Constructing a Positive Definite Matrix

Question

I've recently been learning some linear algebra in preparation for university next year. I've just read a section on positive definite matrices and found a question that I have no idea how to answer.

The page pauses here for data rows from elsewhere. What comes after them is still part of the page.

Si 7.872 6.05 3.775
Si 0.098 9.884 3.769
Si 3.964 5.771 3.886
Si 7.823 9.849 3.954
Si 4.142 1.93 4.056
Si 3.84 9.734 4.219
Si 0.18 4.11 5.111
Si 7.928 4.079 5.119
Si 0.164 7.926 5.141
Si 0.163 0.224 5.195
Si 7.891 0.27 5.228
Si 7.851 7.887 5.242
Si 4.044 3.927 5.301
Si 3.948 7.699 5.317
Si 4.004 0.121 5.493
Si 9.826 4.059 6.518
Si 9.807 0.179 6.602
Si 2.061 4.032 6.563
Si 6.018 4.031 6.56
Si 2.019 7.846 6.611
Si 5.929 7.837 6.599
Si 9.808 7.86 6.553
Si 2.011 0.202 6.687
Si 6.011 0.186 6.685
Si 9.81 2.151 7.916
Si 9.812 5.95 7.936
Si 5.976 2.147 7.98
Si 2.037 2.153 7.984
Si 2.053 5.932 7.958
Si 5.967 5.931 7.958
Si 2.066 9.766 7.972
Si 5.97 9.755 7.973
Si 9.805 9.768 7.951
Si 4.006 2.155 9.293
Si 7.908 2.15 9.316
Si 11.685 2.151 9.347
Si 7.886 5.948 9.311
Si 11.711 5.932 9.335
Si 4.007 5.957 9.284
Si 7.883 9.739 9.338
Si 11.716 9.745 9.349
Si 4.018 9.774 9.303
Si 4.016 0.184 10.591
Si 7.891 0.183 10.6
Si 11.716 0.175 10.622
Si 3.998 4.07 10.678
Si 7.881 4.066 10.713
Si 11.716 4.061 10.739
Si 4.014 7.846 10.695
Si 7.872 7.819 10.737
Si 11.727 7.817 10.743
Si 5.95 0.221 11.918
Si 2.104 0.203 11.953
Si 5.915 4.085 12.039
Si 9.799 11.67 11.963
Si 2.111 4.08 12.093
Si 9.798 4.072 12.089
Si 2.119 7.831 12.117
Si 5.918 7.829 12.096
Si 9.798 7.783 12.103
Si 2.147 2.101 13.346
Si 5.885 2.125 13.307
Si 9.81 2.058 13.261
Si 2.075 9.854 13.327
Si 5.978 9.869 13.274
Si 9.799 9.756 13.35
Si 2.141 5.932 13.597
Si 5.883 5.914 13.555
Si 9.805 5.919 13.589
Si 7.857 2.018 14.521
Si 11.731 2.02 14.588
Si 4.047 10.019 14.568
Si 7.866 9.735 14.671
Si 11.71 9.777 14.712
Si 4.027 2.188 14.782
Si 7.814 5.85 14.913
Si 11.766 5.927 14.983
Si 4.028 5.928 15.108
Si 7.859 11.716 15.914
Si 4.122 8.22 15.973
Si 11.648 11.723 16.019
Si 4.016 0.278 16.12
Si 7.88 3.745 16.063
Si 11.726 3.791 16.088
Si 7.772 7.867 16.146
Si 11.843 7.978 16.246
Si 4.001 3.806 16.555
H 9.617 9.791 17.144
Si 9.688 0.677 17.28
Si 9.807 3.151 17.269
Si 9.743 8.3 17.305
Si 2.36 8.681 17.398
Si 6.036 11.695 17.369
Si 1.998 11.786 17.398
Si 5.91 8.533 17.463
Si 6.181 3.224 17.617
Si 1.819 3.31 17.72
N 6.078 10.136 18.18
N 2.117 10.249 18.268
N 6.298 1.55 18.434
N 1.638 1.642 18.482
N 2.777 7.439 18.558
H 6.397 6.684 18.818
N 5.664 7.386 18.751
N 9.821 3.999 18.865
N 6.665 4.339 18.932
N 1.352 4.529 18.934
H 11.586 7.181 18.917
H 6.824 10.099 18.887
N 4.03 5.107 19.441
Si 4.188 6.841 19.407
Si 9.934 11.158 19.399
Si 1.362 7.333 19.547
N 11.137 9.893 19.458
Si 8.243 4.075 19.647
Si 9.827 8.714 19.61
Si 11.346 4.253 19.746
Si 1.252 10.15 19.796
Si 0.79 1.37 20.041
N 8.752 10.08 20.125
N 10.677 0.874 20.23
Si 6.446 1.684 20.175
Si 5.387 4.312 20.164
Si 2.48 4.89 20.258
H 10.059 1.667 20.359
N 7.843 2.617 20.598
N 1.641 8.734 20.562
N 5.116 2.703 20.652
N 0.52 2.93 20.651
N 1.76 6.328 20.824
N 1.605 11.545 20.816
H 3.992 10.229 20.857
N 9.299 7.76 20.986
N 8.403 5.049 21.073
H 6.129 8.651 21.06
N 4.171 7.168 21.194
N 10.964 5.07 21.262
N 5.999 0.566 21.489
Si 2.589 7.72 21.534
H 6.536 5.752 21.631
Si 8.358 9.215 21.593
N 5.787 5.07 21.677
Si 9.607 6.152 21.673
N 6.629 9.221 21.743
N 3.101 4.354 21.811
N 3.994 10.388 21.867
Si 11.274 3.497 22.035
Si 8.326 3.585 21.964
Si 4.875 1.787 22.061
Si 4.292 5.696 22.207
Si 2.656 11.451 22.234
Si 5.697 10.569 22.27
N 3.22 1.55 22.431
N 9.802 2.801 22.386
H 11.58 8.74 22.463
Si 2.516 3.103 22.846
H 11.039 11.556 22.789
N 11.299 7.957 23.044
N 2.411 8.068 23.12
N 0.834 3.022 23.212
N 8.965 9.53 23.232
N 9.284 6.396 23.412
H 6.269 2.945 23.723
N 7.946 3.771 23.686
N 8.232 0.926 23.835
N 5.559 2.17 23.796
Si 9.813 8.069 23.831
N 2.103 10.825 23.808
N 10.902 11.519 23.799
Si 9.12 2.397 23.888
N 4.211 5.943 23.913
Si 1.097 7.425 23.929
N 5.993 10.853 23.996
N 1.344 5.78 24.086
H 4.445 7.923 24.21
Si 9.251 11.059 24.172
Si 2.666 9.233 24.324
N 3.081 3.538 24.385
Si 6.637 0.824 24.473
H 0.586 5.27 24.533
Si 8.379 5.316 24.471
Si 2.812 5.22 24.748
N 4.306 8.813 24.68
Si 11.985 2.731 24.837
Si 0.804 11.527 24.773
N 7.033 6.291 24.879
Si 5.477 5.664 25.027
N 10.277 2.496 25.066
Si 4.428 2.833 25.133
N 1.401 8.422 25.327
Si 5.55 9.756 25.292
N 1.301 1.475 25.524
N 10.093 8.388 25.552
N 5.243 4.154 25.805
N 8.807 10.833 25.843
N 11.944 4.072 25.897
N 9.098 4.858 25.993
N 11.885 10.706 26.144
N 6.587 1.006 26.186
Si 10.301 3.709 26.247
N 3.93 1.694 26.286
N 6.981 8.841 26.259
Si 11.661 9.027 26.267
Si 6.773 7.082 26.439
Si 8.815 9.219 26.352
N 2.809 5.347 26.486
N 4.743 10.566 26.522
N 5.187 6.539 26.568
Si 2.3 1.699 26.939
Si 5.047 0.613 27.011
H 4.061 10.016 27.029
Si 8.02 11.931 27.041
Si 4.434 5.091 27.09
Si 1.414 4.566 27.157
H 10.251 3.239 27.626
Si 8.583 5.074 27.674
N 7.802 6.581 27.668
Si 11.996 11.066 27.828
N 9.05 1.322 27.899
N 2.076 3.172 27.917
H 2.987 8.329 28.039
N 11.6 9.239 28.027
N 2.042 11.87 27.988
H 7.751 2.976 28.129
H 8.378 7.306 28.084
N 8.837 9.006 28.06

A periodic cell (H19N72Si163, charge +1), relaxed in r2SCAN:
254
Lattice="11.5491 0 0 0 11.5491 0 0.5542 0.4135 28.1478" pbc="T T T"
N 6.86 3.526 0.019
N 11.397 5.029 0.083
Si 6.564 8.956 0.059
N 6.552 10.644 0.113
H 0.115 5.987 0.279
N 4.042 3.925 0.459
N 4.157 0.226 0.566
Si 9.716 0.455 0.799
Si 9.929 4.56 0.991
Si 9.719 8.467 0.971
Si 2.481 3.458 1.149
Si 5.645 3.796 1.217
Si 2.547 11.518 1.235
Si 2.811 7.726 1.321
Si 5.645 11.42 1.413
Si 5.207 7.831 1.546
Si 9.967 2.366 2.22
Si 2.126 5.665 2.341
Si 9.768 6.394 2.378
Si 5.886 5.807 2.509
Si 9.63 10.205 2.481
Si 5.993 1.918 2.581
Si 2.163 9.637 2.573
Si 2.265 1.802 2.704
Si 5.717 9.68 2.926
Si 8.036 2.163 3.727
Si 0.185 6.056 3.7
Si 0.201 2.148 3.79
Si 7.872 6.051 3.773
Si 0.099 9.885 3.765
Si 3.965 5.771 3.886
Si 7.824 9.85 3.952
Si 4.143 1.929 4.055
Si 3.839 9.734 4.217
Si 0.18 4.109 5.11
Si 7.928 4.08 5.118
Si 0.165 7.927 5.14
Si 0.163 0.223 5.194
Si 7.892 0.27 5.227
Si 7.851 7.888 5.241
Si 4.045 3.927 5.3
Si 3.948 7.7 5.316
Si 4.004 0.12 5.492
Si 9.826 4.06 6.517
Si 9.807 0.179 6.601
Si 2.06 4.032 6.562
Si 6.018 4.032 6.559
Si 2.019 7.847 6.611
Si 5.928 7.839 6.598
Si 9.808 7.86 6.551
Si 2.011 0.202 6.687
Si 6.011 0.186 6.684
Si 9.809 2.151 7.915
Si 9.81 5.95 7.935
Si 5.975 2.147 7.979
Si 2.036 2.153 7.983
Si 2.051 5.933 7.957
Si 5.965 5.932 7.957
Si 2.064 9.767 7.973
Si 5.969 9.755 7.973
Si 9.803 9.768 7.95
Si 4.005 2.155 9.292
Si 7.907 2.15 9.315
Si 11.684 2.151 9.347
Si 7.884 5.949 9.31
Si 11.709 5.933 9.335
Si 4.005 5.957 9.283
Si 7.882 9.739 9.338
Si 11.714 9.745 9.35
Si 4.016 9.775 9.302
Si 4.014 0.185 10.591
Si 7.888 0.183 10.6
Si 11.713 0.175 10.622
Si 3.995 4.071 10.677
Si 7.878 4.067 10.712
Si 11.712 4.061 10.739
Si 4.012 7.847 10.695
Si 7.869 7.819 10.737
Si 11.724 7.817 10.743
Si 5.947 0.222 11.917
Si 2.101 0.203 11.952
Si 5.911 4.085 12.039
Si 9.796 11.671 11.963
Si 2.108 4.08 12.092
Si 9.794 4.071 12.088
Si 2.116 7.832 12.116
Si 5.914 7.83 12.096
Si 9.794 7.784 12.105
Si 2.143 2.102 13.346
Si 5.88 2.126 13.307
Si 9.804 2.058 13.262
Si 2.071 9.855 13.325
Si 5.973 9.871 13.274
Si 9.794 9.758 13.351
Si 2.138 5.932 13.595
Si 5.879 5.914 13.554
Si 9.8 5.918 13.59
Si 7.851 2.017 14.523
Si 11.726 2.021 14.588
Si 4.042 10.021 14.568
Si 7.861 9.738 14.671
Si 11.707 9.778 14.711
Si 4.023 2.188 14.783
Si 7.808 5.848 14.914
Si 11.762 5.927 14.981
Si 4.023 5.928 15.108
Si 7.848 11.718 15.92
Si 4.119 8.221 15.972
Si 11.642 11.724 16.018
Si 4.008 0.279 16.122
Si 7.866 3.743 16.067
Si 11.723 3.792 16.087
Si 7.768 7.867 16.142
Si 11.842 7.977 16.244
Si 3.994 3.804 16.558
H 9.614 9.79 17.143
Si 9.682 0.677 17.279
Si 9.8 3.152 17.262
Si 9.74 8.298 17.299
Si 2.359 8.682 17.396
Si 6.024 11.695 17.378
Si 1.989 11.787 17.4
Si 5.907 8.532 17.461
Si 6.168 3.217 17.628
Si 1.813 3.307 17.723
N 6.069 10.133 18.183
N 2.109 10.249 18.266
N 6.277 1.548 18.448
N 1.622 1.642 18.486
N 2.777 7.439 18.557
N 5.667 7.38 18.746
H 6.385 6.661 18.786
N 9.814 4.006 18.858
N 6.656 4.332 18.941
N 1.351 4.526 18.938
H 11.586 7.181 18.913
H 6.815 10.097 18.89
N 4.034 5.105 19.444
Si 4.189 6.84 19.405
Si 9.924 11.156 19.399
Si 1.36 7.337 19.545
N 11.128 9.893 19.458
Si 8.237 4.073 19.637
Si 9.822 8.711 19.602
Si 11.34 4.257 19.737
Si 1.244 10.151 19.794
Si 0.775 1.369 20.047
N 8.742 10.073 20.115
N 10.657 0.874 20.242
Si 6.422 1.673 20.195
Si 5.384 4.306 20.186
H 10.039 1.675 20.316
Si 2.483 4.898 20.257
N 7.854 2.597 20.59
N 1.635 8.737 20.559
N 5.131 2.709 20.702
N 0.487 2.93 20.651
N 1.759 6.334 20.822
N 1.585 11.542 20.814
H 3.998 10.249 20.858
N 9.293 7.756 20.981
H 6.13 8.66 21.027
N 8.395 5.042 21.075
N 10.961 5.088 21.246
N 4.171 7.172 21.189
N 6.003 0.558 21.5
Si 2.591 7.729 21.53
H 6.502 5.815 21.606
Si 8.346 9.211 21.583
N 5.797 5.091 21.687
Si 9.602 6.152 21.658
N 6.621 9.209 21.732
N 3.098 4.368 21.809
Si 8.301 3.572 21.935
N 3.989 10.392 21.87
Si 11.28 3.533 22.037
Si 4.899 1.794 22.143
Si 4.286 5.702 22.209
Si 2.654 11.469 22.225
Si 5.698 10.563 22.276
N 3.194 1.567 22.377
N 9.784 2.907 22.447
H 11.597 8.726 22.438
Si 2.517 3.102 22.833
H 11.033 11.54 22.786
N 11.31 7.96 23.038
N 2.416 8.076 23.117
N 0.828 3.041 23.211
N 8.967 9.528 23.219
N 9.3 6.396 23.406
N 7.908 3.766 23.714
N 8.22 0.921 23.828
N 5.489 2.074 23.809
Si 9.829 8.088 23.822
N 2.094 10.834 23.8
N 10.885 11.542 23.796
Si 9.15 2.337 23.901
N 4.207 5.954 23.913
Si 1.108 7.428 23.929
H 6.942 3.539 23.988
N 6.039 10.818 23.991
N 1.349 5.783 24.091
H 4.439 7.935 24.206
Si 9.234 11.053 24.168
Si 2.667 9.245 24.319
Si 6.584 0.854 24.441
N 3.086 3.529 24.372
H 0.589 5.28 24.542
Si 8.419 5.399 24.517
Si 2.818 5.203 24.743
N 4.302 8.818 24.688
Si 11.998 2.744 24.839
Si 0.8 11.537 24.768
N 7.033 6.303 24.885
Si 5.468 5.677 25.027
N 10.282 2.499 25.082
Si 4.464 2.8 25.073
N 1.403 8.43 25.324
Si 5.556 9.762 25.286
N 1.302 1.482 25.523
N 10.094 8.389 25.544
N 5.255 4.149 25.773
N 8.805 10.829 25.84
N 11.946 4.08 25.903
N 9.114 4.875 26.003
N 11.881 10.713 26.138
N 6.585 1.007 26.175
N 3.933 1.728 26.303
Si 10.311 3.713 26.26
N 6.981 8.837 26.27
Si 11.665 9.034 26.263
Si 8.815 9.218 26.351
N 2.819 5.329 26.481
Si 6.763 7.085 26.461
N 4.746 10.58 26.512
N 5.186 6.526 26.576
Si 2.311 1.711 26.938
Si 5.043 0.63 27
H 4.052 10.035 27.006
Si 8.009 11.934 27.028
Si 4.444 5.057 27.076
Si 1.42 4.571 27.164
H 10.239 3.246 27.636
Si 8.59 5.079 27.698
N 7.804 6.581 27.678
Si 11.999 11.075 27.821
N 9.047 1.325 27.883
N 2.062 3.175 27.931
H 2.99 8.325 28.036
N 11.603 9.245 28.023
N 2.043 11.876 27.983
H 7.76 2.973 28.125
H 8.382 7.313 28.082
N 8.843 9.002 28.059

A periodic cell (H19N72Si163, charge -1), relaxed in r2SCAN:
254
Lattice="11.5491 0 0 0 11.5491 0 0.5542 0.4135 28.1478" pbc="T T T"
N 6.858 3.532 0.034
N 11.402 5.044 0.081
H 7.805 6.846 0.125
Si 6.588 8.989 0.07
N 6.577 10.675 0.148
H 0.111 6.005 0.269
N 4.028 3.932 0.465
N 4.174 0.254 0.58
Si 9.741 0.472 0.794
Si 9.898 4.569 0.92
Si 9.742 8.48 0.983
Si 2.467 3.474 1.132
Si 5.637 3.812 1.205
Si 2.566 11.542 1.235
Si 2.824 7.745 1.331
Si 5.658 11.446 1.424
Si 5.22 7.864 1.562
Si 9.967 2.393 2.197
Si 2.126 5.677 2.339
Si 9.773 6.383 2.36
Si 5.879 5.822 2.503
Si 9.648 10.22 2.489
Si 5.993 1.944 2.585
Si 2.172 9.658 2.576
Si 2.262 1.825 2.701
Si 5.721 9.706 2.942
Si 8.044 2.174 3.719
Si 0.181 6.06 3.692
Si 0.193 2.158 3.78
Si 7.875 6.057 3.76
Si 0.108 9.894 3.772
Si 3.965 5.782 3.886
Si 7.836 9.858 3.953
Si 4.141 1.945 4.054
Si 3.841 9.749 4.226
Si 0.183 4.115 5.106
Si 7.931 4.088 5.111
Si 0.168 7.929 5.136
Si 0.166 0.235 5.194
Si 7.896 0.281 5.223
Si 7.853 7.89 5.234
Si 4.044 3.938 5.301
Si 3.948 7.708 5.316
Si 4.001 0.137 5.495
Si 9.828 4.065 6.513
Si 9.809 7.863 6.548
Si 9.809 0.186 6.6
Si 2.06 4.035 6.562
Si 6.02 4.036 6.556
Si 2.019 7.849 6.61
Si 5.931 7.842 6.594
Si 2.01 0.21 6.691
Si 6.013 0.193 6.681
Si 9.811 2.156 7.915
Si 9.813 5.953 7.933
Si 9.805 9.771 7.947
Si 2.037 2.159 7.988
Si 5.976 2.152 7.977
Si 2.053 5.935 7.957
Si 5.967 5.935 7.955
Si 2.065 9.77 7.971
Si 5.97 9.759 7.968
Si 4.007 2.155 9.293
Si 7.908 2.151 9.314
Si 11.684 2.151 9.349
Si 7.887 5.948 9.308
Si 11.711 5.932 9.334
Si 4.008 5.955 9.283
Si 7.882 9.739 9.335
Si 11.715 9.743 9.348
Si 4.018 9.773 9.301
Si 4.016 0.182 10.591
Si 7.889 0.182 10.598
Si 11.715 0.172 10.622
Si 3.997 4.069 10.68
Si 7.879 4.066 10.712
Si 11.714 4.061 10.741
Si 4.013 7.844 10.695
Si 7.871 7.817 10.736
Si 11.726 7.814 10.743
Si 5.948 0.216 11.918
Si 2.103 0.198 11.953
Si 5.914 4.08 12.041
Si 9.797 11.664 11.96
Si 2.109 4.074 12.096
Si 9.796 4.067 12.088
Si 2.117 7.824 12.119
Si 5.916 7.822 12.096
Si 9.796 7.777 12.104
Si 2.145 2.094 13.349
Si 5.882 2.119 13.308
Si 9.808 2.051 13.258
Si 2.072 9.847 13.327
Si 9.796 9.75 13.348
Si 5.976 9.862 13.272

We assume that $A$ is an $n\times n$ positive definite matrix. We also assume that $A$ is symmetric. We then take two $n$ dimensional vectors $x,y$ of real numbers such that $x^{T}y>0$. We then construct the matrix $$B=A-\frac{Axx^{T}A^{T}}{x^{T}Ax}+\frac{yy^{T}}{x^{T}y}$$

Is this matrix positive definite?

My initial thought was to try and see if $a^{T}Ba>0$ for some $n$ dimensional vector $a$ of real numbers, but I get pretty stumped with that. Does anyone have any hints?

Answer 1

Observe by Cauchy-Schwarz inequality, we have \begin{align} |\xi^TAx|^2 = |\xi^T A^{1/2}A^{1/2}x|^2 \leq |\xi^TA\xi||x^TAx| \end{align} Then it follows \begin{align} \xi^TB\xi = \xi^TA\xi -\frac{|\xi^TAx|^2}{x^TAx} +\frac{|\xi^Ty|^2}{x^Ty}\geq 0. \end{align} If $\xi$ is not perpendicular to $y$, we see that $\xi^TB\xi>0$. If $\xi$ is orthogonal to $y$, then we have \begin{align} \xi^TB\xi = \xi^TA\xi - \frac{|\xi^TAx|^2}{x^TAx} \end{align} which equals zero if and only if $\xi =\lambda x$. But since $\xi \perp y$, then $\xi$ can't be parallel to $x$. Hence it follows $B$ is indeed positive definite.

Answer 2

Let $z\neq 0$ be a vector $\in \Bbb{R}^n$. One has

$$(x+tz)^TA(x+tz)=x^TAx+t(z^TAx+xAz^T)+t^2z^TAz\geq 0 \forall t\in \Bbb{R}$$

The inequality being strict unless $\exists t_0 x=t_0z$. Now keep in mind that $A^T=A$ that yields $xAz^T=z^TAx$ The discriminant of the quadratic in $t$ is negative and we get

$$\left(z^TAx\right)^2-\left(x^TAx\right)\left(z^TAz\right)\leq 0$$

Dividing by $x^TAx\neq 0$ because $A$ is positive definite, keeping in mind that $(z^TAx)^T=z^TAx$ (it is a real)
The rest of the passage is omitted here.